_Your assignment:_ Once the records below have been read, copy them all out exactly.

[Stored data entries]
--------

DFT results

compound & symmetry & theory & remark & result \\
\hline
triclinic AsFS$_{5}$ & No. 1 & r2SCAN & signs depend on the cell's orientation & SHG coefficient d$_{32}$ -12.6 pm/V; SHG coefficient d$_{13}$ 12.2 pm/V; SHG coefficient d$_{31}$ 10.3 pm/V; SHG coefficient d$_{22}$ -8.41 pm/V; SHG coefficient d$_{14}$ 3.56 pm/V; SHG coefficient d$_{11}$ 3.05 pm/V \\
orthorhombic Se$_{4}$SnZr & No. 44 & r2SCAN & signs depend on the cell's orientation & SHG coefficient d$_{32}$ -90.7 pm/V; SHG coefficient d$_{31}$ -20.3 pm/V; SHG coefficient d$_{33}$ 16.2 pm/V \\
orthorhombic Mg$_{2}$O$_{7}$SrTi$_{2}$ & No. 44 & r2SCAN & signs depend on the cell's orientation & SHG coefficient d$_{33}$ -8.82 pm/V; SHG coefficient d$_{31}$ -8.81 pm/V; SHG coefficient d$_{32}$ -5.73 pm/V \\
orthorhombic La$_{4}$O$_{4}$Se$_{3}$ & No. 38 & r2SCAN & signs depend on the cell's orientation & SHG coefficient d$_{31}$ -47.4 pm/V; SHG coefficient d$_{33}$ -2.32 pm/V; SHG coefficient d$_{32}$ 0.47 pm/V \\
KTbGeS4 & P21 & r2SCAN & signs depend on the cell's orientation & SHG coefficient d$_{22}$ 9.95 pm/V; SHG coefficient d$_{23}$ -2.50 pm/V; SHG coefficient d$_{16}$ -2.01 pm/V; SHG coefficient d$_{14}$ 0.45 pm/V \\
tetragonal AgAlSnTe$_{4}$ & No. 82 & r2SCAN & signs depend on the cell's orientation & SHG coefficient d$_{14}$ 150 pm/V; SHG coefficient d$_{31}$ -37.2 pm/V \\
monoclinic Bi$_{6}$O$_{16}$S$_{2}$Zn & No. 5 & r2SCAN & signs depend on the cell's orientation & SHG coefficient d$_{23}$ -1.17 pm/V; SHG coefficient d$_{22}$ -0.99 pm/V; SHG coefficient d$_{16}$ 0.86 pm/V; SHG coefficient d$_{14}$ 0.28 pm/V \\
triclinic Sb$_{2}$Se$_{5}$Sn & No. 1 & r2SCAN & signs depend on the cell's orientation & SHG coefficient d$_{31}$ -9.28 pm/V; SHG coefficient d$_{22}$ 4.35 pm/V; SHG coefficient d$_{14}$ -3.07 pm/V; SHG coefficient d$_{12}$ 0.64 pm/V \\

{"compound": "lithium zinc phosphide", "space_group": "#216", "method": "PET-OMat-S (machine-learned potential)", "mean atomic volume [Å3/atom]": 16, "experimental value": "volume = 16.08 Å³/atom (diffraction)"}
{"compound": "GaAl3N4", "space_group": "#215", "system": "-3% (001) biaxial strain", "method": "DFT-PBE", "mean atomic volume [Å3/atom]": 11}
{"compound": "CrFeCl4", "space_group": "#8", "system": "-2.4% (001) biaxial strain", "method": "rev-vdW-DF2", "mean atomic volume [Å3/atom]": 20}
{"compound": "Ni3Fe", "space_group": "#59", "system": "+3% (001) biaxial strain", "method": "PET-OMat-S (machine-learned potential)", "mean atomic volume [Å3/atom]": 11, "experimental value": "unstrained Ni3Fe (Pm-3m): volume = 11.14 Å³/atom (diffraction)"}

We ran r2SCAN+D3(BJ) on BeCd3O4 (space group I-42m) (remark: doubtful) and found that its static dielectric constant ε_0 is 10.7.

We ran DFT (PBEsol) on BBe2F2KO3 (space group R32) and found that its static dielectric constant ε_0 is 5.9.

We ran r2SCAN meta-GGA on Cu4S4Zr (space group I-42m) (biaxial ε_∥ = +0.8%, (110) plane) and found that its static dielectric constant ε_0 is 9.7.

When Ge2Mg3O8Zn (space group Cm) is calculated with r2SCAN meta-GGA, the static dielectric constant ε_0 is 17.8.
Computed values

We ran PBEsol+SOC on Po3Se (Im-3m, no. 229) (remark: doubtful: it includes the strain energy of another functional's geometry) and found that its energy of formation is 0.03 eV/atom.

We ran PBEsol on the (010) surface of Fe3Si4 (C2/m) (3.6 Å film) and found that its surface energy is 2.11 J/m2.

We ran LDA on Al5Sb3Se3 (Pmm2, no. 25) (remark: doubtful: it includes the strain energy of another functional's geometry) and found that its energy of formation is -0.44 eV/atom.

We ran r2SCAN+rVV10 on MnC2O6 (R-3, no. 148) and found that its lattice constant a is 4.541 Å, its lattice constant c is 15.03 Å, its density is 3.247 g/cm³, its mean distance to the nearest neighbour is 1.349 Å and its mean spacing of the layers is 5.011 Å.

When a neutral I-on-Na antisite in NaICl2 (R-3m, no. 166) (supercell of 28 atoms) is calculated with evGW0@r2SCAN (remark: doubtful), the calculated widest gap near the Fermi level is 1.949 eV and the calculated gap between filled and empty levels is 1.949 eV.

We ran MACE-MPA-0 (machine-learned potential) on a Te-on-Se substitution in Hf2SnS4Se2 (P-3m1, no. 164) (1 out of 8) (remark: doubtful: it includes the strain energy of another functional's geometry) and found that its substitution energy is 0.51 eV.

When NaSrBi (P-62m, no. 189) is calculated with TASK, the mean electron mass is 0.15 m_e.

We ran HSE03 on the Ta4MoCr(110) surface (P4/mmm, no. 123) (slab thickness = 6.7 Å) and found that its calculated band gap is 0.00 eV.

{"formula": "Al5GaN6", "sg": "P31m", "case": "Pb incorporated on the Al sublattice (PbAl) (site 1 of 2), site fraction 1/15", "xc": "r2SCAN", "calculated widest DOS gap near the Fermi level EF [eV]": 1.943, "calculated E_LUMO − E_HOMO [eV]": 0.209}
{"formula": "α-Si3N4", "sg": "P31c", "expt.": "optical gap = 5.6 eV (powder, diffuse reflectance edge)", "xc": "PBE", "calculated widest DOS gap near the Fermi level EF [eV]": 4.663, "calculated E_LUMO − E_HOMO [eV]": 4.663}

--------

_Output for this exercise:_
DFT results

compound & symmetry & theory & remark & result \\
\hline
triclinic AsFS$_{5}$ & No. 1 & r2SCAN & signs depend on the cell's orientation & SHG coefficient d$_{32}$ -12.6 pm/V; SHG coefficient d$_{13}$ 12.2 pm/V; SHG coefficient d$_{31}$ 10.3 pm/V; SHG coefficient d$_{22}$ -8.41 pm/V; SHG coefficient d$_{14}$ 3.56 pm/V; SHG coefficient d$_{11}$ 3.05 pm/V \\
orthorhombic Se$_{4}$SnZr & No. 44 & r2SCAN & signs depend on the cell's orientation & SHG coefficient d$_{32}$ -90.7 pm/V; SHG coefficient d$_{31}$ -20.3 pm/V; SHG coefficient d$_{33}$ 16.2 pm/V \\
orthorhombic Mg$_{2}$O$_{7}$SrTi$_{2}$ & No. 44 & r2SCAN & signs depend on the cell's orientation & SHG coefficient d$_{33}$ -8.82 pm/V; SHG coefficient d$_{31}$ -8.81 pm/V; SHG coefficient d$_{32}$ -5.73 pm/V \\
orthorhombic La$_{4}$O$_{4}$Se$_{3}$ & No. 38 & r2SCAN & signs depend on the cell's orientation & SHG coefficient d$_{31}$ -47.4 pm/V; SHG coefficient d$_{33}$ -2.32 pm/V; SHG coefficient d$_{32}$ 0.47 pm/V \\
KTbGeS4 & P21 & r2SCAN & signs depend on the cell's orientation & SHG coefficient d$_{22}$ 9.95 pm/V; SHG coefficient d$_{23}$ -2.50 pm/V; SHG coefficient d$_{16}$ -2.01 pm/V; SHG coefficient d$_{14}$ 0.45 pm/V \\
tetragonal AgAlSnTe$_{4}$ & No. 82 & r2SCAN & signs depend on the cell's orientation & SHG coefficient d$_{14}$ 150 pm/V; SHG coefficient d$_{31}$ -37.2 pm/V \\
monoclinic Bi$_{6}$O$_{16}$S$_{2}$Zn & No. 5 & r2SCAN & signs depend on the cell's orientation & SHG coefficient d$_{23}$ -1.17 pm/V; SHG coefficient d$_{22}$ -0.99 pm/V; SHG coefficient d$_{16}$ 0.86 pm/V; SHG coefficient d$_{14}$ 0.28 pm/V \\
triclinic Sb$_{2}$Se$_{5}$Sn & No. 1 & r2SCAN & signs depend on the cell's orientation & SHG coefficient d$_{31}$ -9.28 pm/V; SHG coefficient d$_{22}$ 4.35 pm/V; SHG coefficient d$_{14}$ -3.07 pm/V; SHG coefficient d$_{12}$ 0.64 pm/V \\

{"compound": "lithium zinc phosphide", "space_group": "#216", "method": "PET-OMat-S (machine-learned potential)", "mean atomic volume [Å3/atom]": 16, "experimental value": "volume = 16.08 Å³/atom (diffraction)"}
{"compound": "GaAl3N4", "space_group": "#215", "system": "-3% (001) biaxial strain", "method": "DFT-PBE", "mean atomic volume [Å3/atom]": 11}
{"compound": "CrFeCl4", "space_group": "#8", "system": "-2.4% (001) biaxial strain", "method": "rev-vdW-DF2", "mean atomic volume [Å3/atom]": 20}
{"compound": "Ni3Fe", "space_group": "#59", "system": "+3% (001) biaxial strain", "method": "PET-OMat-S (machine-learned potential)", "mean atomic volume [Å3/atom]": 11, "experimental value": "unstrained Ni3Fe (Pm-3m): volume = 11.14 Å³/atom (diffraction)"}

We ran r2SCAN+D3(BJ) on BeCd3O4 (space group I-42m) (remark: doubtful) and found that its static dielectric constant ε_0 is 10.7.

We ran DFT (PBEsol) on BBe2F2KO3 (space group R32) and found that its static dielectric constant ε_0 is 5.9.

We ran r2SCAN meta-GGA on Cu4S4Zr (space group I-42m) (biaxial ε_∥ = +0.8%, (110) plane) and found that its static dielectric constant ε_0 is 9.7.

When Ge2Mg3O8Zn (space group Cm) is calculated with r2SCAN meta-GGA, the static dielectric constant ε_0 is 17.8.
Computed values

We ran PBEsol+SOC on Po3Se (Im-3m, no. 229) (remark: doubtful: it includes the strain energy of another functional's geometry) and found that its energy of formation is 0.03 eV/atom.

We ran PBEsol on the (010) surface of Fe3Si4 (C2/m) (3.6 Å film) and found that its surface energy is 2.11 J/m2.

We ran LDA on Al5Sb3Se3 (Pmm2, no. 25) (remark: doubtful: it includes the strain energy of another functional's geometry) and found that its energy of formation is -0.44 eV/atom.

We ran r2SCAN+rVV10 on MnC2O6 (R-3, no. 148) and found that its lattice constant a is 4.541 Å, its lattice constant c is 15.03 Å, its density is 3.247 g/cm³, its mean distance to the nearest neighbour is 1.349 Å and its mean spacing of the layers is 5.011 Å.

When a neutral I-on-Na antisite in NaICl2 (R-3m, no. 166) (supercell of 28 atoms) is calculated with evGW0@r2SCAN (remark: doubtful), the calculated widest gap near the Fermi level is 1.949 eV and the calculated gap between filled and empty levels is 1.949 eV.

We ran MACE-MPA-0 (machine-learned potential) on a Te-on-Se substitution in Hf2SnS4Se2 (P-3m1, no. 164) (1 out of 8) (remark: doubtful: it includes the strain energy of another functional's geometry) and found that its substitution energy is 0.51 eV.

When NaSrBi (P-62m, no. 189) is calculated with TASK, the mean electron mass is 0.15 m_e.

We ran HSE03 on the Ta4MoCr(110) surface (P4/mmm, no. 123) (slab thickness = 6.7 Å) and found that its calculated band gap is 0.00 eV.

{"formula": "Al5GaN6", "sg": "P31m", "case": "Pb incorporated on the Al sublattice (PbAl) (site 1 of 2), site fraction 1/15", "xc": "r2SCAN", "calculated widest DOS gap near the Fermi level EF [eV]": 1.943, "calculated E_LUMO − E_HOMO [eV]": 0.209}
{"formula": "α-Si3N4", "sg": "P31c", "expt.": "optical gap = 5.6 eV (powder, diffuse reflectance edge)", "xc": "PBE", "calculated widest DOS gap near the Fermi level EF [eV]": 4.663, "calculated E_LUMO − E_HOMO [eV]": 4.663}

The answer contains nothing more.